▶ [What to work on]
• 1. Answer these questions from the text on quasilinear singularly perturbed problems.
(a) Which scheme is used for the quasilinear problem, and which rule is used for the integral boundary condition?
(b) Which theorem is the appendix meant to prove?
(c) In which lemma of reference [19] is the bound on the derivative of u proved?
• 2. In one to three sentences, explain what the general error estimate for scheme (3.5) makes possible, according to the text on quasilinear singularly perturbed problems.

+++ Extracted text +++

A posteriori error estimation for quasilinear singularly perturbed problems with integral boundary condition

Abstract

We consider a quasilinear singularly perturbed parametrized problem with integral boundary condition. To solve the problem numerically, the discretization comprises of an implicit Euler scheme for the quasilinear problem and a composite right rectangle rule for the integral boundary condition. We establish a posteriori error estimate for the discrete problem that holds true uniformly in the small perturbation parameter. Further, we rectify the shortcomings of a posteriori error estimation in L.-B. Liu et al. (Numerical Algorithms 83:719–739, 2019) for a different class of problems. Numerical experiments are performed and results are reported for validation of the theoretical error estimates.

Appendix.: Proof of Theorem 3.1

In this appendix we provide the technical results to prove Theorem 3.1. We first give a general error estimate for scheme (3.5) based on which a number of a priori meshes for problem (1.1) can be constructed that can resolve the layer and produce parameter-uniform numerical approximation for problem (1.1). The following bound on the derivative of u proved in [19, Lemma 2.1] is required:

$$ \begin{array}{@{}rcl@{}} |{u^{\prime}(t)}| & \leq C\left\{1+\frac{1}{\varepsilon}e^{-\frac{\beta t}{\varepsilon}}\right\},~t\in\overline{J}. \end{array} $$

(A.1)

+++ Dataset extract +++

Surrogate-model predictions for materials that may not exist.

We ran ML-r2SCAN+rVV10 on TiSe2 in bilayer form (remark: this method failed a lab check) and found that its ideal work of separation is 0.329 J/m². We ran ML-r2SCAN+rVV10 on Sb0.53Te0.35Se0.12 glass (remark: a learned potential made the glass) and found that its energy of formation is 0.01 eV/atom. When Co2Zr3B2N3 (I4/mmm, no. 139) is calculated with ML-r2SCAN meta-GGA, the bulk elastic modulus is 265 GPa. When monolayer GaS on Mo(111) is calculated with ML-r2SCAN+rVV10 with HSE06 band edges (remark: this method failed a lab check), the n-type Schottky barrier is 1.00 eV. We ran ML-r2SCAN meta-GGA on a neutral S vacancy defect in YNb2S6 (yttrium niobium sulfide) (C2/m, no. 12) (S-rich conditions) and found that its energy of formation is 2.06 eV. When SrAg2SiSe3O (P1, no. 1) is calculated with ML-r2SCAN and r2SCAN+rVV10, the total (electronic + ionic) dielectric constant is 12.7. When aluminum silicon boron zirconium oxynitride glass (Al0.35Si0.28B0.19Zr0.18O1.554N0.117) is calculated with ML-r2SCAN+rVV10 (remark: a learned potential made the glass), the energy of formation is -2.93 eV/atom. When La2PI2 in bilayer form is calculated with ML-r2SCAN+rVV10 (remark: this method failed a lab check), the ideal work of separation is 0.207 J/m². When GaIn(PO4)2 (I-4m2, no. 119) is calculated with ML-r2SCAN meta-GGA, the valence-band hole effective mass is 2.51 m0. We ran ML-r2SCAN+rVV10 on the (001) surface of ThSF2 (Pmmn) and found that its VBM depth below vacuum is 6.80 eV. We ran ML-r2SCAN with HSE06 band edges on S vacancy in PbZn26S27 (F-43m) (remark: further charges may be stable) and found that its transition level ε(0/−1) measured from the VBM is 2.03 eV. When Rb15La2Sm3Al4B6O30 (P2_1/c, no. 14) is calculated with ML-r2SCAN meta-GGA, the enthalpy of formation is -2.72 eV/atom.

As2 C2 F17 La1 O2 in P-1; ML-r2SCAN shifted to the HSE06 gap; ideal solar conversion efficiency of a 0.5 micron thick PV cell without phonon-assisted absorption 0.0 %
Cr2 In2 Li4 O14 Sc1 Ta1 in P312; ML-r2SCAN shifted to the HSE06 gap; energy at which direct absorption first reaches 10 per micrometre 2.38 eV
Al1 Fe8 Ru2 in I-43m; ML-r2SCAN meta-GGA; absolute value of the spin polarization at E_F 34.2 %
Br2 Co1 Cu3 F6 in C2/m; ML-r2SCAN meta-GGA; ħω_p,min 0.18 eV
Cu1 Nd2 P3 in P6/mmm; ML-r2SCAN meta-GGA; phonon free energy F_ph(200 K) 14.1 meV atom⁻¹
Ra3CaO4 in R-3c; ML-r2SCAN+rVV10; E_coh per atom 5.04 eV/atom
KAcTeSe in R3m; ML-r2SCAN+rVV10; valence band DOS mass 2.17 m0
Al1 In1 Ru2 in R3m; ML-r2SCAN meta-GGA; density of states at the Fermi level 0.66 per eV per atom
Cu1 Pd3 in Pmmn; ML-r2SCAN meta-GGA; imaginary permittivity ε″ at 633 nm 19.5
Sr2HfSe4 in P21/m; ML-HSEsol; cell volume per atom 30.7 Å3/atom
SrCaGeO4 in Pnma; ML-HSE06 hybrid DFT; estimated band gap including spin-orbit coupling 5.40 eV
Al1 Bi7 Ge6 O24 in R3; ML-r2SCAN shifted to the HSE06 gap; refractive index extrapolated to infinite wavelength 2.02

+++

▶ [Solutions to the tasks]
• 1.
(a) An implicit Euler scheme is used for the quasilinear problem, and a composite right rectangle rule is used for the integral boundary condition.
(b) The appendix is meant to prove Theorem 3.1.
(c) The bound is proved in Lemma 2.1.

• 2. The general error estimate serves as the basis for constructing a number of a priori meshes for problem (1.1). These meshes can resolve the layer and produce a parameter-uniform numerical approximation for that problem.